PRRADA successfully closed this loophole. Now, parties working on the island’s debt restructuring must submit documents proving they do not have conflicts of interest at stake. In order to receive compensation for their services, these parties must also disclose information to the U.S. District Court and the U.S. Trustee Program at the Department of Justice.

Last December, the Office of the U.S. Trustee released a report of the disclosures received so far. In length, it is barely eight pages long, but in value, it provides Puerto Ricans with critical information they deserve. For example, the Trustee’s report reveals the difficulty they have faced in trying to obtain disclosures from McKinsey and Co. — the consulting giant that has raked in more than $100 million in fees while advising Puerto Rico’s government.

PRRADA was born out of reporting by the New York Times and other outlets that exposed how McKinsey had one arm of their operations advising the Fiscal Oversight Board while other arms of their operation held investments in Puerto Rico’s debt.
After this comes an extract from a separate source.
Properties predicted by machine learning for materials that may not exist

Within ML-r2SCAN meta-GGA, a-Zn0.39In0.34Si0.27O1.44 (remark: a learned potential made the glass) is found to have a static dielectric constant of 11.3. a-Sn0.47Ga0.33Zn0.11Hf0.09O1.725 was studied in ML-r2SCAN meta-GGA (remark: a learned potential made the glass), where its static dielectric constant equals 14.2. Within ML-r2SCAN meta-GGA, a-Sn0.36Ge0.33Zn0.17Ga0.14O1.76 (remark: a learned potential made the glass) is found to have a static dielectric constant of 11.9. Within ML-r2SCAN meta-GGA, a-Al0.96Hf0.04O1.52 (remark: a learned potential made the glass) is found to have a static dielectric constant of 9.0. Within ML-r2SCAN meta-GGA, amorphous Si71Ti29 oxynitride with 25% N (remark: a learned potential made the glass) is found to have a static dielectric constant of 8.3. a-Si0.68Ca0.24Ba0.08OxNy (N/(N+O) = 0.46) was studied in ML-r2SCAN meta-GGA (remark: a learned potential made the glass), where its static dielectric constant equals 9.6. a-Zr0.35Hf0.33Zn0.32OxNy (N/(N+O) = 0.1) was studied in ML-r2SCAN meta-GGA (remark: a learned potential made the glass), where its static dielectric constant equals 21.0. Within ML-r2SCAN meta-GGA, a-B0.67Si0.33O1.665 (remark: a learned potential made the glass) is found to have a static dielectric constant of 3.64. Within ML-r2SCAN meta-GGA, a-Ti0.78La0.13Si0.09O1.935 (remark: a learned potential made the glass) is found to have a static dielectric constant of 26.3. a-As15Se70Zr15 was studied in ML-r2SCAN meta-GGA (remark: a learned potential made the glass), where its static dielectric constant equals 13.3. amorphous B83Hf17 oxide was studied in ML-r2SCAN meta-GGA (remark: a learned potential made the glass), where its static dielectric constant equals 5.49. Within ML-r2SCAN meta-GGA, amorphous Si62Al16Ba15P7 oxide (remark: a learned potential made the glass) is found to have a static dielectric constant of 6.05. a-La0.52W0.48O2.22 was studied in ML-r2SCAN meta-GGA (remark: a learned potential made the glass), where its static dielectric constant equals 15.8. Within ML-r2SCAN meta-GGA, amorphous Zr37Sn36In27 oxide (remark: a learned potential made the glass) is found to have a static dielectric constant of 17.6. amorphous Si37Ca25Al19B19 oxide was studied in ML-r2SCAN meta-GGA (remark: a learned potential made the glass), where its static dielectric constant equals 6.75. Within ML-r2SCAN meta-GGA, a-Si0.56Al0.29Ti0.15O1.855 (remark: a learned potential made the glass) is found to have a static dielectric constant of 5.94. Within ML-r2SCAN meta-GGA, amorphous Zr51Hf26Mg23 oxide (remark: a learned potential made the glass) is found to have a static dielectric constant of 20.4. Within ML-r2SCAN meta-GGA, amorphous Sn81Al19 oxide (remark: a learned potential made the glass) is found to have a static dielectric constant of 13.8. Within ML-r2SCAN meta-GGA, a-Te0.45Bi0.23Ge0.19Ta0.13O1.95 (remark: a learned potential made the glass) is found to have a static dielectric constant of 19.8. Within ML-r2SCAN meta-GGA, a-Sc0.57Hf0.43O1.715 (remark: a learned potential made the glass) is found to have a static dielectric constant of 20.1. Within ML-r2SCAN meta-GGA, a-Al0.51Si0.33P0.16O1.825 (remark: a learned potential made the glass) is found to have a static dielectric constant of 5.37. a-Si0.55Al0.33B0.12OxNy (N/(N+O) = 0.42) was studied in ML-r2SCAN meta-GGA (remark: a learned potential made the glass), where its static dielectric constant equals 6.96. Within ML-r2SCAN meta-GGA, a-Sn0.82Al0.18O1.91 (remark: a learned potential made the glass) is found to have a static dielectric constant of 13.8. Within ML-r2SCAN meta-GGA, amorphous Zr30H70 at 2.073 g/cm³ (remark: a learned potential made the glass) is found to have a static dielectric constant of 17.1. Within ML-r2SCAN meta-GGA, a-P0.53Zn0.47O1.795 (remark: a learned potential made the glass) is found to have a static dielectric constant of 7.19. a-P0.54La0.46O2.04 was studied in ML-r2SCAN meta-GGA (remark: a learned potential made the glass), where its static dielectric constant equals 12.3. Within ML-r2SCAN meta-GGA, a-In0.46Na0.31Zn0.23O1.075 (remark: a learned potential made the glass) is found to have a static dielectric constant of 12.7. a-Si0.68Al0.13Ba0.12Zr0.07O1.815 was studied in ML-r2SCAN meta-GGA (remark: a learned potential made the glass), where its static dielectric constant equals 6.37. Within ML-r2SCAN meta-GGA, a-Y0.61Al0.39OxNy (N/(N+O) = 0.56) (remark: a learned potential made the glass) is found to have a static dielectric constant of 17.6. Within ML-r2SCAN meta-GGA, a-Si0.65Sr0.21B0.14OxNy (N/(N+O) = 0.49) (remark: a learned potential made the glass) is found to have a static dielectric constant of 8.1. a-H25N20Ta55 (density 1.956 g/cm³) was studied in ML-r2SCAN meta-GGA (remark: a learned potential made the glass), where its static dielectric constant equals 16.5. a-Ge38S22Si12Te28 was studied in ML-r2SCAN meta-GGA (remark: a learned potential made the glass), where its static dielectric constant equals 18.0.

Specifically, their investment fund, MIO Partners, owned Puerto Rican bonds, worth millions of dollars, while at the same time, its consultants were helping determine how much those bonds would pay out to creditors.

Just over a year ago, MIO Partners paid an $18 million fine to settle an SEC investigation into insider trading risks, which the Office of the U.S. Trustee has pointed to when raising concerns about McKinsey’s conflicts of interest in Puerto Rico. This is in addition to the reports that McKinsey helped privatize Puerto Rico’s utility grid, awarding a lucrative contract to LUMA Energy — a company partially owned by a McKinsey client — while consistently leaving Puerto Rican residents and businesses without power.

McKinsey may be one of the more high-profile parties flagged by the U.S. Trustee, but it is not the only entity that has potentially run afoul of PRRADA’s disclosure requirements. It is our hope that the Department of Justice and the Office of the U.S. Trustee can continue to enforce PRRADA and hold accountable the entities that violate it. We owe these public servants our profound thanks for their diligent work to protect the integrity of Puerto Rico’s debt restructuring.

As we celebrate the anniversary of PRAADA’s enactment, our ultimate goal remains clear: the disclosure of every potential conflict of interest that jeopardizes the impartial debt restructuring process for the over three million residents of Puerto Rico. PRRADA was a long-overdue first step towards addressing one of the many inequalities Puerto Ricans face, but our work continues to end other discrepancies between the mainland and the island. Going forward, we are committed to finally affording the U.S. citizens of Puerto Rico the transparency and justice they deserve.